#### HOW TO COMPLETE THIS TASK
Answer these questions from the passage on war below.
(a) In the Chinese chariot battle, what happened to the warrior who gave the duke's son his turn to shoot?
(b) According to Keegan, which principles hold a wisdom that needs to be rediscovered?
(c) How long has the narrator sat at the far end of the Civil War battlefield?

The book is also a treasure of battle stories, giving some human dimension to this historic sweep. In describing the curious ritual and chivalry that existed in war in many parts of the world during much of human history, Keegan describes an incident in a Chinese chariot battle of the sixth century B.C.: "[The Duke of Sung's son] found himself opposite a warrior with an arrow already notched to his bow. He shot, missed, and notched another arrow before the duke's son was ready to shoot. The duke's son then called out, 'If you don't give me my turn, you are a base fellow' (literally, not a gentleman). His opponent gave him his chance and was shot dead." In an earlier war, the Duke himself gave the following justification his army's defeat after he refused to attack an enemy who was not yet ready to fight: "The gentleman does not inflict a second wound, or take the grey-haired prisoner...Though I am but the unworthy remnant of a fallen dynasty, I would not sound my drums to attack an enemy who had not completed the formation of his ranks."

Keegan concludes with far more hope than, at first, may seem justified. "Yet, despite a potentiality for violence," he writes, "we also have an ability to limit its effects even when no superior force stands ready to spare us from the worst of which we are capable. It is for that reason that the phenomenon of 'primitive' war...is so instructive. Because the wars of this century have taken such an extreme and ruthless form, it has become all to easy for modern man to slip into the supposition that the trend to extremity in warfare an inevitable one. ... Yet warmaking man, as the 'primitives' show, does have a capacity to limit the nature and effects of his actions. ... The style in which the [protectors of civilization] fight for civilization ...cannot derive from the Western model of warmaking alone. Future peacekeepers and peacemakers have much to learn from alternative military cultures, not only that of the Orient but of the primitive world also. There is a wisdom in the principles of intellectual restraint and even of symbolic ritual that needs to be rediscovered."

The effects of war can be limited, perhaps. War can be "civilized." But is war necessary?

The sun is growing low in the sky. I have sat for more than an hour at the far end of the Civil War battlefield, hoping my proximity to such a wounded and angry ground would provide some answers. In a hurry now, I cross back over the field, unmolested. No one fires a shot. I get back into my car, pull into the road, and head north. No one seeks to stop me; no dogs or pattyrollers pursue. Though I am an African American in a Deep South state, there are no roadblocks where I must display a pass showing I am on my master's business. The Civil War was fought, I recall, to end such things. Is war necessary? Some wars are, I conclude.

#### THE DATA
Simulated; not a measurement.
{"formula": "Ca6CoN5", "space_group": "P6_3/mcm", "property": "magnetic ground state among collinear orders", "method": {"name": "r²SCAN", "program": "dft", "known_error": "On insulators without a U in our tests, it told rightly whether a magnet has a net moment or is an antiferromagnet in 124 of 135, missed measured ordered moments by 0.4 μB on average, and gave an order to 9 of 22 that really have none. Its competing phases and elements may have used one too. Put on one zero, their energies agreed within 0.13 meV per atom in nine of ten, but about one magnetic run in fifty ended in another state."}, "notes": ["The moments are spins alone, and a site's is that within a sphere whose radius is about 0.4 of its atom's shortest bond.", "A label such as N2 counts that element's sites, in the structure's order."], "caution": "Some of these results are doubtful; see the notes after them.", "values": {"magnetic_order": "antiferromagnetic", "kind_of_order_is_decided_in_this_method": true, "net_moment_μB_per_formula_unit": 0.0, "site_moments_μB": {"Co": [2.31, -2.31], "N2": [0.3, -0.3]}, "list_of_orders": [{"order": "the ground state's order (spins opposed in all of the Co–Co pairs at 6.04 Å and 2/3 at 6.23 Å)", "energy_meV_per_magnetic_atom": -5.6}, {"order": "spins opposed in half of the Co–Co pairs at 6.04 Å and 2/3 at 6.23 Å", "energy_meV_per_magnetic_atom": -4.8}, {"order": "spins opposed in none of the Co–Co pairs at 6.04 Å and 2/3 at 6.23 Å", "energy_meV_per_magnetic_atom": -3.9}, {"order": "spins opposed in all of the Co–Co pairs at 6.04 Å and none at 6.23 Å", "energy_meV_per_magnetic_atom": -3.3}, {"order": "parallel spins", "energy_meV_per_magnetic_atom": 0}]}, "structure": {"cell": {"a": 6.234, "c": 12.082}, "sites": [["Ca", "12k", 0.4003, 0, 0.1221], ["Co", "2a", 0, 0, 0.25], ["N", "4d", "1/3", "2/3", 0], ["N", "6g", 0.7085, 0, 0.25]], "relaxed_in": "r²SCAN", "starting_structure": "a guess, made by putting other elements into another crystal's structure, and relaxing or resizing it with learned potentials"}, "ground_state": {"method": "r²SCAN", "program": "dft", "energy_above_hull_meV_per_atom": 0}, "notes_on_the_results": {"notes": ["By their coarse meshes of k-points, the list's energies can be several meV off.", "Spins are opposed in all of the Co–Co pairs at 6.04 Å and in 2/3 at 6.23 Å. The spins form alternating (102) layers, 4.0 Å apart. With its spins parallel, the net moment is 4.00 μB per formula unit, which counts the spin outside the spheres too.", "This is the lowest state found from seven collinear starts. The list's distances and energies, per Co, are from rougher runs with fewer k-points, on the structure relaxed from parallel spins. With the full k-points, and relaxed only where that promised a gain, this state lies 5.7 meV per Co below parallel spins. Relaxing this order promised next to no gain, so its structure is the one to which the parallel start relaxed. The list leaves out further states, from −1.7 up.", "Without a U, the gap in r²SCAN of a compound with moments on an open d shell can be several times too narrow."]}}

#### RESPONSE TO THE EXERCISE
(a) He was shot dead.
(b) That wisdom lies in the principles of intellectual restraint and even of symbolic ritual.
(c) The narrator has sat there for more than an hour.